═════ Excerpted passage ═════

So already, 'the Tunisian example' in two short weeks has spread beyond the
country's borders and governments are taking the events seriously. If Ben
Ali will not relinquish power (yet), still, he reshuffled his cabinet firing
four ministers and promised a $5 billion jobs program. He also was careful
to visit Mohammed Bouazizi (the young man who set himself aflame) as well as
meet with the families of those killed by the security forces. As the
protests grew in Tunisia, Hosni Mubarek, speaking to the ruling political
party in Egypt, seemingly 'out of nowhere', announced that Egypt too would
launch a $3.5 billion jobs program to deal with Egyptian unemployment.
Coincidence? In a gesture to help Ben Ali, Muhammar Khadaffi in nearby Libya
announced that Libya would not limit entry to Tunisians seeking jobs.
Khadaffi also announced a major government financed housing project not long
ago.

═════

## [What to do]
[1] According to the passage on the Tunisian protests, how much money did Ben Ali promise for a jobs program?
[2] List the four steps that the passage on the Tunisian protests says Ben Ali took, beginning with the reshuffling of his cabinet.
[3] Decide whether each statement agrees with the passage on the Tunisian protests, answering yes or no and quoting the words that settle it: (a) Ben Ali fired six ministers. (b) The jobs program announced for Egypt was to be worth $3.5 billion. (c) Libya announced that it would limit entry to Tunisians seeking jobs.

═════ Given data ═════

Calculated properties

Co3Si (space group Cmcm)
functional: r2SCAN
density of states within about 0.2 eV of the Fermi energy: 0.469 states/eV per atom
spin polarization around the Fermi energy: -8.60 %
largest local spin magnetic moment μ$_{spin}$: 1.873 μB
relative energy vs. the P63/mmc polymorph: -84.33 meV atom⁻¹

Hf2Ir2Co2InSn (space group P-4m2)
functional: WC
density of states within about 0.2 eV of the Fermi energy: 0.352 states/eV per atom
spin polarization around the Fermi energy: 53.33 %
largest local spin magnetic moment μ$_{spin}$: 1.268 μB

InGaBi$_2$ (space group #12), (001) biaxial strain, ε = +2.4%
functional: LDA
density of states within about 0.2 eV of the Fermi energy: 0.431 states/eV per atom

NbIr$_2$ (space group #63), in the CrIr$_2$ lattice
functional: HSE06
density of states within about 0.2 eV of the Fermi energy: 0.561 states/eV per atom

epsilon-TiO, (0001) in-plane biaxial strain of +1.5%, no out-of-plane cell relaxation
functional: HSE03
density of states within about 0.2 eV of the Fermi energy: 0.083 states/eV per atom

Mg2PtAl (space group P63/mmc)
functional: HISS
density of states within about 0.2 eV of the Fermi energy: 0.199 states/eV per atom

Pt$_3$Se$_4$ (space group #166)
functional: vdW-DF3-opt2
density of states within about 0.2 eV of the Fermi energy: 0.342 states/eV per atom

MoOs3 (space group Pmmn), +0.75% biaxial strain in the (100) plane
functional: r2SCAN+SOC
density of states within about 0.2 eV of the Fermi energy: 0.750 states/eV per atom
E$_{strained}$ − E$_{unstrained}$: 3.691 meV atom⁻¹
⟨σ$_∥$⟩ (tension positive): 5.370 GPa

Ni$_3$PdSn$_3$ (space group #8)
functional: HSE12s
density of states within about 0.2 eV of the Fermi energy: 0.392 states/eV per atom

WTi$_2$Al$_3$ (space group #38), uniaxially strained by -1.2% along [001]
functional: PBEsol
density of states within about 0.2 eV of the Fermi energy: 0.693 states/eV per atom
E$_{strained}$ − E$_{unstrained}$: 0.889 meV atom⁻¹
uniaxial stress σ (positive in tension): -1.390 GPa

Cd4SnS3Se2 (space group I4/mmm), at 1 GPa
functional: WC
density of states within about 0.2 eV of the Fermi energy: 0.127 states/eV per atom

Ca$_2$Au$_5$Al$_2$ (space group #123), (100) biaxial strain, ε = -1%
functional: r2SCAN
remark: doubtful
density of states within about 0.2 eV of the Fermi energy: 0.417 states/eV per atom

═════
═════ Given data ═════

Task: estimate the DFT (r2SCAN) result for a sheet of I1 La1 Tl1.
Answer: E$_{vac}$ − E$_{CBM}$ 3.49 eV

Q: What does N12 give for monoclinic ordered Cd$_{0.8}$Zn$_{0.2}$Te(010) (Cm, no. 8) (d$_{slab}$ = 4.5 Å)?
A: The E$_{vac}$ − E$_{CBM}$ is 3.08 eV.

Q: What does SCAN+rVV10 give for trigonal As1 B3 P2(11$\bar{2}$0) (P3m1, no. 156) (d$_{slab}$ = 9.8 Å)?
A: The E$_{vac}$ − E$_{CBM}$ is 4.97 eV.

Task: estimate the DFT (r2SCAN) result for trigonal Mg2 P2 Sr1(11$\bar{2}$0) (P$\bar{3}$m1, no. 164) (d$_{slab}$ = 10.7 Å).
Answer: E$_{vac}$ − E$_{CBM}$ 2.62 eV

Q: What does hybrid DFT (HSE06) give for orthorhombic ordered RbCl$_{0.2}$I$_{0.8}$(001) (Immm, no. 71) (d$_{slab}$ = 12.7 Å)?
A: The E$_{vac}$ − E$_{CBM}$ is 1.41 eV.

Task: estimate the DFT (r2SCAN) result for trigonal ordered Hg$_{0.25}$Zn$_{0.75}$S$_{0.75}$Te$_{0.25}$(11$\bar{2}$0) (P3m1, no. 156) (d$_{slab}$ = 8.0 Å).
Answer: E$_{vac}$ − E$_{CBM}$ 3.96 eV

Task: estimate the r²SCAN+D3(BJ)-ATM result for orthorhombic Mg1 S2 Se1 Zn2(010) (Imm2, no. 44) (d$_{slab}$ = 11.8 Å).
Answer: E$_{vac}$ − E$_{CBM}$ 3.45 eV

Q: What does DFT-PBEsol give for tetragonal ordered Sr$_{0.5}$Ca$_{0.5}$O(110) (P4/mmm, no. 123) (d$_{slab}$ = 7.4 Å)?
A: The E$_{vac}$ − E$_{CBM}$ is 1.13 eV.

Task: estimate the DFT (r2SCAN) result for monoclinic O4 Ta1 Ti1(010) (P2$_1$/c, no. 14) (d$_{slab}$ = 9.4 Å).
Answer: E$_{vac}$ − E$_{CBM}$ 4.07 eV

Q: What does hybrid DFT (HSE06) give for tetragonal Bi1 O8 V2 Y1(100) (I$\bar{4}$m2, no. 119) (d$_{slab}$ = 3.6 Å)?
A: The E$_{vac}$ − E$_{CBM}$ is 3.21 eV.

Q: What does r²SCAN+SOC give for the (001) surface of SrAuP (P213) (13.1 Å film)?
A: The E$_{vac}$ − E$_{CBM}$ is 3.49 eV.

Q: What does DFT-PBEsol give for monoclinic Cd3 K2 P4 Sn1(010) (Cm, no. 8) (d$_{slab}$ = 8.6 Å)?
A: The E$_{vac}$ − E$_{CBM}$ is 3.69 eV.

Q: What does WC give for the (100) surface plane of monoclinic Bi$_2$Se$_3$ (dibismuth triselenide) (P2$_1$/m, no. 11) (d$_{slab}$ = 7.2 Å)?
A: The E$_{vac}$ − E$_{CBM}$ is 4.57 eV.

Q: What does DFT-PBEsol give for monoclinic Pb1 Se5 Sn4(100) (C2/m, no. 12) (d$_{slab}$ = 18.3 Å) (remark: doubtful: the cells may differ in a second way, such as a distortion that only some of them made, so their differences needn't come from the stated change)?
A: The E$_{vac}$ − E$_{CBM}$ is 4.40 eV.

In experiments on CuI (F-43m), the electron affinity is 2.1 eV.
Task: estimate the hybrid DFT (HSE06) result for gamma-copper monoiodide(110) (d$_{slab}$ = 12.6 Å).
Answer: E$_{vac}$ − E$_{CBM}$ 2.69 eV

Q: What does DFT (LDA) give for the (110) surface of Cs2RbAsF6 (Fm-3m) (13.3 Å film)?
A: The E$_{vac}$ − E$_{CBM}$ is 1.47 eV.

═════

## [Answers to the problems]
[1] $5 billion

[2]
- He reshuffled his cabinet, firing four ministers.
- He promised a $5 billion jobs program.
- He visited Mohammed Bouazizi.
- He met with the families of those killed by the security forces.

[3]
(a) No: "firing four ministers"
(b) Yes: "launch a $3.5 billion jobs program"
(c) No: "Libya would not limit entry to Tunisians seeking jobs"